In July 2025, regarding the major omission in information disclosure of Haili Technology (rights protection) caused by Kang Wei and Tang Qiqing concealing the concerted-action relationship, the CSRC ordered them to make corrections, issued a warning, and imposed a fine of RMB 4 million. Kang Wei and Tang Qiqing respectively bore RMB 2.5 million and RMB 1.5 million.

In 2020, Kang Wei, through his de facto controller entity and shareholding held on behalf of others, cumulatively acquired 29.91% of Haili Technology’s shares. From March 2021 to May 2021, Tang Qiqing agreed to acquire 29.99% equity interest in Haili Technology by cash and assuming debts. Subsequently, Haili Technology announced that Tang Qiqing was the listed company’s sole de facto controller.

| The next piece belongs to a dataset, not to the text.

We ran r²SCAN+rVV10 on monoclinic C<sub>5</sub>H<sub>10</sub>ClN<sub>3</sub> (space group P2<sub>1</sub>/c, monoclinic) and found that its calculated minimum direct band gap is 5.06 eV. When orthorhombic K<sub>2</sub>Zr<sub>2</sub>O<sub>5</sub> (space group Pnna, orthorhombic) is calculated with DFT-r2SCAN, the electron DOS effective mass is 2.6 m0, the conduction-band effective DOS at 300 K is 1.1e+20 cm⁻³, the energy of the next conduction band above the lowest one is 0.00 eV, the hole mass is 29 m0, the density-of-states mass m<sub>d</sub>* for holes is 28 m0 and the valence band effective density of states N<sub>v</sub> at 300 K is 3.8e+21 cm⁻³. When monoclinic CaPt<sub>2</sub>Al<sub>3</sub> (space group C2/m, monoclinic) is calculated with DFT-r2SCAN, the ratio of absorption cross-section to particle volume for a small sphere suspended in water at wavelengths of 400 to 700 nm is 29 μm²/μm³ and the ratio of absorption cross-section to particle volume for a small sphere suspended in water at wavelengths of 700 to 1350 nm is 4.0 μm²/μm³. We ran DFT-r2SCAN on hexagonal Hf<sub>3</sub>Zr<sub>3</sub>AlSb<sub>2</sub> (space group P-62m, hexagonal) and found that its g(E<sub>F</sub>) is 0.27 per eV per atom. When orthorhombic Zn<sub>2</sub>Ga<sub>8</sub>Sn (space group Cmmm, orthorhombic) is calculated with DFT-r2SCAN, the width of the photon-energy range with hyperbolic dispersion is 0.00 eV and the absorptive part ε<sub>2</sub> of the interband dielectric function averaged from 800 to 2500 nm is 85. When monoclinic Co<sub>2</sub>NiPd<sub>6</sub> (space group C2/m, monoclinic) is calculated with DFT-r2SCAN, the 3d-projected electron count per Co site in the occupied bands is 7.5, the occupied Co 3d band center relative to the Fermi level is -2.98 eV, the 3d-projected electron count per Ni site in the occupied bands is 8.7, the occupied Ni 3d band center relative to the Fermi level is -2.16 eV, the 4d-projected electron count per Pd site in the occupied bands is 9.3 and the occupied Pd 4d band center relative to the Fermi level is -2.96 eV. We ran DFT-r2SCAN on orthorhombic Sr<sub>5</sub>Ag<sub>2</sub>Ga<sub>2</sub> (space group Cmce, orthorhombic) and found that its 4d-projected electron count per Ag site in the occupied bands is 9.9, its occupied Ag 4d band center relative to the Fermi level is -5.03 eV, its 4s-projected electron count per Ga site in the occupied bands is 1.5, its occupied Ga 4s band center relative to the Fermi level is -5.76 eV, its 4p-projected electron count per Ga site in the occupied bands is 3.1 and its occupied Ga 4p band center relative to the Fermi level is -1.16 eV. We ran r²SCAN+rVV10 on monoclinic Y<sub>4</sub>PTeSe<sub>2</sub> (space group P2/m, monoclinic) and found that its Y 4d projected DOS at the Fermi level (states/eV per Y atom) is 0.61, its P 3p projected DOS at the Fermi level (states/eV per P atom) is 0.053, its Te 5s projected DOS at the Fermi level (states/eV per Te atom) is 0.004, its Te 5p projected DOS at the Fermi level (states/eV per Te atom) is 0.067 and its Se 4p projected DOS at the Fermi level (states/eV per Se atom) is 0.068.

But after investigation, Kang Wei and Tang Qiqing were concerted-action parties in acquiring 29.99% of Haili Technology. Among the acquired shares, only 5.47% of the equity was purchased using Tang Qiqing’s own funds; the remaining 24.52% was obtained through taking over debts of the original de facto controller of Haili Technology. The main source of funds for Tang Qiqing to repay the debts came from the enterprises controlled by Kang Wei. As an undisclosed concerted-action party, Kang Wei deeply participated in the business operation and management of Haili Technology, repeatedly leading and participating in major matters such as nominating and selecting senior executives and determining their compensation and benefits, capital operations, dividends, bonus shares, and so on.

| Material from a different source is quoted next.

Within PBEsol+DMFT, Zr2MoAu in P4/mmm, no. 123 (applied [100]–[001] shear of +1.5%) is found to have a calculated bandgap of 0.00 eV.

Based on information from multiple parties, the Kang Wei involved in this case who was punished is the founder of the domestic early-stage “sunshine” private fund institution HeXi Investment and also the founder of Xi Investment. Before establishing the private fund, Kang Wei previously served as a research analyst in the Shanghai R&D department of Sinotrans Trust, general manager of the securities research institute of Shenwan Hongyuan Securities, vice president of China Shipping Trust, general manager of Haili Fund, and also general manager of Sinotrans Trust (as stated in the original text). On the website of the private fund, Kang Wei’s resume previously indicated that it said “the general manager of the domestic youngest fund company and trust company.”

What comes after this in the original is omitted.